No matter how hard I try, I can’t seem to get away from writing about Donald Trump.
Heaven knows, I try. I would rather write about almost anything else than the vacuous antics of this narcissistic buffoon. But the man just keeps hogging the headlines, for all the wrong reasons, and saying things that demand some kind of response or analysis.
He bestrides the world like a midget, and loves every moment.
One day he’s in Brussels excoriating European leaders over their contributions to the NATO budget and threatening to pull the United States out, the next he’s in London telling the Prime Minister she’s doing a lousy job and should have listened to his advice on Brexit, in the process praising one of her party rivals Boris Johnson as a potentially fine candidate for her post.
And then he’s off to Finland cuddling up to the distinctly uncuddly Vladimir Putin and, while standing next to him, telling the world that the American intelligence agencies have got it all wrong on Russian election hacking. “Putin says it’s not Russia,” Trump announces, beaming across at his ‘new friend’, adding, “I don’t see any reason why it should be”.
Well, if you don’t see it Mr. Trump, then perhaps you ought to open the Oval Office drapes.
Trump’s behaviour is too extraordinary for words. The stream of pejorative adjectives is fast drying up. So often have they been used and re-used that the Thesaurus is starting to fall apart from overuse.
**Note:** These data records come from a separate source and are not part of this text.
Compound; Case; Method; Remark; Result
Si0.5Ge0.5(100)-(2×1) surface, each dimer atom capped by one H; etch step (*Ge)(*GeH)(*Si)SiH + HCl(g) → (*Ge)(*GeH)(*Si)SiCl + H2(g) (HCl replacing H), initial first coordination shell of one Si: H, Si, Ge and Ge at 1.49, 2.36, 2.40 and 2.45 Å respectively, in-plane cell area 1.22 nm²; transition-state theory on RPBE//r2SCAN+rVV10; "r2SCAN+rVV10 missed its lab check on barriers; one random arrangement of the alloy"; "log10 of the reaction rate per free site (s⁻¹) from the gas at 1 Torr and 25 °C -22.3; log10 of the reaction rate per free site (s⁻¹) from the gas at 1 Torr and 250 °C -11.3; log10 of the reaction rate per free site (s⁻¹) from the gas at 1 Torr and 600 °C -5.3"
(101) face of α-cristobalite (SiO2) bearing 4.9 single silanols (≡Si–OH) per square nanometre; "reaction O-AlMe2* + NH2 → O-AlMe(CH2)* + NH3 (hydrogen abstraction by a radical; following O-H* + AlMe3 → O-AlMe2* + CH4; the grafted Al is bonded to one O and one OH of the surface), computational cell spanning 1.63 nm^2"; transition-state theory on r2SCAN+rVV10; "not checked against measurements; depends by tenths of an eV on whether the radical is hydrogen-bonded; depends on whether the radical takes a hydrogen bond"; "log10 of the reaction rate per free site (s⁻¹) from the gas phase at 1 Torr and 100 °C 4.9; log10 of the reaction rate per free site (s⁻¹) from the gas phase at 1 Torr and 200 °C 4.4; log10 of the reaction rate per free site (s⁻¹) from the gas phase at 1 Torr and 300 °C 4.1; log10 of the reaction rate per free site (s⁻¹) from the gas phase at 1 Torr and 400 °C 3.9; log10 of the rate constant (s⁻¹) for reaction from the adsorbed state at 100 °C 10.7; log10 of the rate constant (s⁻¹) for reaction from the adsorbed state at 200 °C 10.9"
fluorinated bixbyite In2O3(111) with 3.4 F/nm²; ligand transfer F* + SOCl2 → Cl* + SOFCl, which hands Cl to a top In atom (originally bonded to 3 O and 3 F), in-plane supercell area: 1.78 nm2; transition-state theory on r2SCAN+rVV10; "this method missed its lab check on barriers; a higher saddle may lie on the way; the barrier may be largely the molecule's release from another site; the products lie above the transition state"; "log10 of the reaction rate per free site (s⁻¹) from the gas at 1 Torr and 150 °C -5.0; log10 of the reaction rate per free site (s⁻¹) from the gas at 1 Torr and 250 °C -4.0; log10 of the reaction rate per free site (s⁻¹) from the gas at 1 Torr and 350 °C -3.3; log10 of the rate constant (s⁻¹) from the adsorbed state at 150 °C -3.8; log10 of the rate constant (s⁻¹) from the adsorbed state at 250 °C -0.7; log10 of the rate constant (s⁻¹) from the adsorbed state at 350 °C 1.4"
H-covered Si(001)-(2×1) with unrebonded SB step edges, apart from the reacting sites; reaction SiH2Cl2(g) → SiH2Cl* + Cl* (dissociative adsorption) at two neighbouring atoms of a step's edge (bare Si and bare Si), 4.73 nm² simulation cell; transition-state theory on rev-vdW-DF2//r2SCAN+rVV10; "r2SCAN+rVV10 missed its lab check on barriers; a spin crossing wasn't calculated"; "log10 of the reaction rate per free site in s⁻¹ from the gas at 1 Torr and 400 °C 2.6; log10 of the reaction rate per free site in s⁻¹ from the gas at 1 Torr and 600 °C 2.4; log10 of the reaction rate per free site in s⁻¹ from the gas at 1 Torr and 800 °C 2.2; log10 of the reaction rate per free site in s⁻¹ from the gas at 1 Torr and 1000 °C 2.2; log10 of the rate constant in s⁻¹ from the adsorbed state at 400 °C 11.3; log10 of the rate constant in s⁻¹ from the adsorbed state at 600 °C 11.4"
otherwise clean GaAs(001)-c(4×4)α; "reaction H2(g) + CH3* → H* + CH4(g) (exchange with a surface group; the molecule's H atom bonds to the surface group's C atom, and the rest of the molecule stays on the surface) at a surface Ga atom, a neighbouring As bears H, the dimer is the middle one of its block, 1.28 nm² cell"; transition-state theory on rev-vdW-DF2//r2SCAN+rVV10; not checked against measurements; "log10 of the reaction rate per free site in s⁻¹ from the gas at 1 Torr and 400 °C -9.1; log10 of the reaction rate per free site in s⁻¹ from the gas at 1 Torr and 550 °C -6.6; log10 of the reaction rate per free site in s⁻¹ from the gas at 1 Torr and 700 °C -4.9"
clean Ge(001)-2×1; reaction GeH4(g) → GeH3* + H* (dissociative adsorption) at the two atoms of one dimer (bare Ge and bare Ge), 2.56 nm² cell; transition-state theory on r2SCAN+rVV10; this method missed its lab check on barriers; "log10 of the reaction rate per free site in s⁻¹ from the gas at 1 Torr and 300 °C 0.9; log10 of the reaction rate per free site in s⁻¹ from the gas at 1 Torr and 400 °C 1.2; log10 of the reaction rate per free site in s⁻¹ from the gas at 1 Torr and 500 °C 1.5; log10 of the rate constant in s⁻¹ from the adsorbed state at 300 °C 7.2; log10 of the rate constant in s⁻¹ from the adsorbed state at 400 °C 8.0; log10 of the rate constant in s⁻¹ from the adsorbed state at 500 °C 8.6"
hydrogen-covered Si(001)-(2×1) surface, apart from the reaction site, with one carbon atom directly underneath that site; reaction Ge2H6(g) → GeH3* + GeH3* (dissociative adsorption) at the two atoms of one dimer (bare Si and bare Si), 2.36 nm² simulation cell; transition-state theory on HSE06-D3(BJ)//r2SCAN+rVV10; "r2SCAN+rVV10 missed its lab check on barriers; a lower path may exist"; "log10 of the reaction rate per free site in s⁻¹ from the gas at 1 Torr and 400 °C 1.1; log10 of the reaction rate per free site in s⁻¹ from the gas at 1 Torr and 600 °C 1.2; log10 of the reaction rate per free site in s⁻¹ from the gas at 1 Torr and 800 °C 1.3; log10 of the reaction rate per free site in s⁻¹ from the gas at 1 Torr and 1000 °C 1.4; log10 of the rate constant in s⁻¹ from the adsorbed state at 400 °C 6.8; log10 of the rate constant in s⁻¹ from the adsorbed state at 600 °C 8.0"
H-covered GaN(0001); reaction CH3(g) + H* → CH4(g) (abstraction by a radical) at a surface Ga atom, H on three top atoms in four, 1.05 nm² cell; transition-state theory on RPBE//r2SCAN+rVV10; r2SCAN+rVV10 missed its lab check on barriers; "log10 of the reaction rate per free site in s⁻¹ from the gas at 1 Torr and 700 °C 0.6; log10 of the reaction rate per free site in s⁻¹ from the gas at 1 Torr and 900 °C 1.1; log10 of the reaction rate per free site in s⁻¹ from the gas at 1 Torr and 1100 °C 1.4"
amorphous Si3N4 substrate covered with NH2 at 4.3 per nm² and NH at 4.3 per nm²; etch step (*N)2(*NH)Si(NH2) + H2O(g) → (*N)2(*NH)Si(OH) + NH3(g) (H2O replacing NH2), surface Si with pre-reaction bonds to N of 1.71, 1.71, 1.81 and 1.85 Å, of which the 1.71 Å one breaks, lateral cell area 1.16 nm²; transition-state theory on rev-vdW-DF2//r2SCAN+rVV10; "r2SCAN+rVV10 missed its lab check on barriers; its edge-sharing tetrahedra may be unusually reactive; one patch of a glass that a learned potential made; one site of one small amorphous model; other bonds change too; the surface is metastable, as it has a lower form"; "log10 of the reaction rate per free site in s⁻¹ from the gas phase at 1 Torr and 25 °C -12.8; log10 of the reaction rate per free site in s⁻¹ from the gas phase at 1 Torr and 250 °C -6.6; log10 of the reaction rate per free site in s⁻¹ from the gas phase at 1 Torr and 600 °C -3.2; log10 of the rate constant in s⁻¹ for reaction from the adsorbed state at 25 °C -8.9; log10 of the rate constant in s⁻¹ for reaction from the adsorbed state at 250 °C 0.0; log10 of the rate constant in s⁻¹ for reaction from the adsorbed state at 600 °C 4.6"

The man is all over the place, and I don’t mean geographically. He makes no sense wherever he is on the planet, or on whatever subject is at hand. Clearly, he has no idea what he’s doing on the world stage, and doesn’t bother to find out before swaggering down the gangway of Air Force One in the manner of some kind of triumphant liberator.
This is a man – note that I refrain from writing statesman – who attacks his allies in the most insulting way possible, usually in their own country, and praises his foes in the most endearing terms. In this, as in most other things, he has got it the wrong way round. He will say that friends can talk like that to each other precisely because they are friends. Those friends, by all counts, don’t see it that way.
He commits a social faux pas every time he appears in public, from brushing dandruff off Emmanuel Macron’s shoulder to pushing his way in front of the Queen at a parade inspection. He is a man of staggering ignorance and devoid of any charm that might at least go some way to compensate for it.
He is widely despised and ridiculed by world leaders – whatever they might say wearing a rictus smile at joint press conferences – and he is an embarrassment to his country. He could also, should extreme circumstances arise, pose a real danger to it.
The so-called ‘forgotten’ Americans apparently love his uncouth belligerence. Trump’s electoral support is holding, I understand, and may even be rising. If true, that says more about them than it does about him. An idiot in the White House may be regarded as an aberration. That millions of voters put him there requires a more complex explanation.
He will, almost beyond doubt, run for a second term. He will probably, almost beyond reason, win it.
Now, I renew my pledge: no more about Trump for the rest of the month.
What are my chances of keeping it, do you think?